Limitations & Future Work¶
- Experiments cover 10 object concepts and 3 artistic styles, but do not address verbs, relations, or abstract concepts (e.g., "violence").
- Optimization-based probing carries inherent causal ambiguity: recovered concepts may originate from the optimization process itself rather than from residual model knowledge.
- The classifier in steered latent probing may introduce its own biases.
- Experiments are conducted solely on Stable Diffusion 1.4; behavior on newer-generation models (SDXL, SD3, etc.) may differ.
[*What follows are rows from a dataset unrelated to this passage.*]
InVO2Se2 (space group P-6m2)
functional: PBE+D3(BJ)
density of states within about 0.2 eV of the Fermi level: 0.444 states/eV per atom
spin polarisation near the Fermi level: -42.75 %
largest spin moment on one atom: 0.452 μB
Simulation summary

| Compound | Symmetry | Theory | Formation enthalpy [eV per atom] |
|---|---|---|---|
| Zr2Si2SeS | P4mm, No. 99 | r²SCAN | -1.3 |
| LaMg2InSn | Cmcm, No. 63 | r²SCAN | -0.4 |
| TlCoGaO4 | Imma | r²SCAN+U | -1.4 |
| Fr2KTbI6 | Fm-3m, No. 225 | r²SCAN+rVV10 | -1.7 |
| KTl3V2Cl9 | C2/m, No. 12 | r²SCAN+U+rVV10 | -1.5 |
| Ca7SCl12 | R-3, No. 148 | r²SCAN+rVV10 | -2.7 |
| Mg2InGe | P21/m, No. 11 | r²SCAN | -0.1 |
| Y4InGa12 | Im-3m, No. 229 | r²SCAN | -0.5 |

Calculated properties

We ran HSE06 on GaSb-I and found that its calculated smallest direct gap is 0.620 eV. Experimentally, it has a band gap of 0.72 eV (sphalerite, at Γ).
When trigonal O8PbS2Zn [P-3] is calculated with RS-DDH, the calculated smallest direct gap is 7.724 eV.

PET-MAD-S 1.6 (machine-learned potential) gives Ga3AlN3Sb (Cm) a bulk modulus K of 127 GPa. DFT-PBEsol predicts that AlSc2O (#194) has a lowest zone-center optical phonon frequency (negative if imaginary) of 91.20 cm^-1, a phonon-limited basal-plane resistivity at room temperature of 13.29 uOhm cm, a phonon-limited electrical resistivity ρc at room temperature of 58.00 uOhm cm, a λe-ph of 0.218 and an electron mean free path at room temperature of 10.30 nm.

- The categorization of erasure methods into guidance-based vs. destruction-based remains preliminary and lacks rigorous theoretical justification.
Related Work & Insights¶
- UCE is a representative guidance-based method that modifies attention projection matrices via a closed-form solution.
- STEREO combines adversarial prompt search with compositional fine-tuning and represents one of the stronger robust erasure methods currently available.
- The evaluation framework proposed in this paper can be directly extended to any newly proposed erasure method.
- Implications for AI safety: there may be a substantial gap between "appearing to be erased" and "being truly erased."
Rating¶
- Novelty: ⭐⭐⭐⭐⭐ (Both the conceptual framework and the multi-perspective evaluation system constitute original contributions)
- Experimental Thoroughness: ⭐⭐⭐⭐⭐ (7 erasure methods × 5 probing strategies, with comprehensive coverage)
- Writing Quality: ⭐⭐⭐⭐⭐ (Clear logical structure, rich figures and tables)
- Value: ⭐⭐⭐⭐⭐ (Significant implications for understanding and improving concept erasure methods)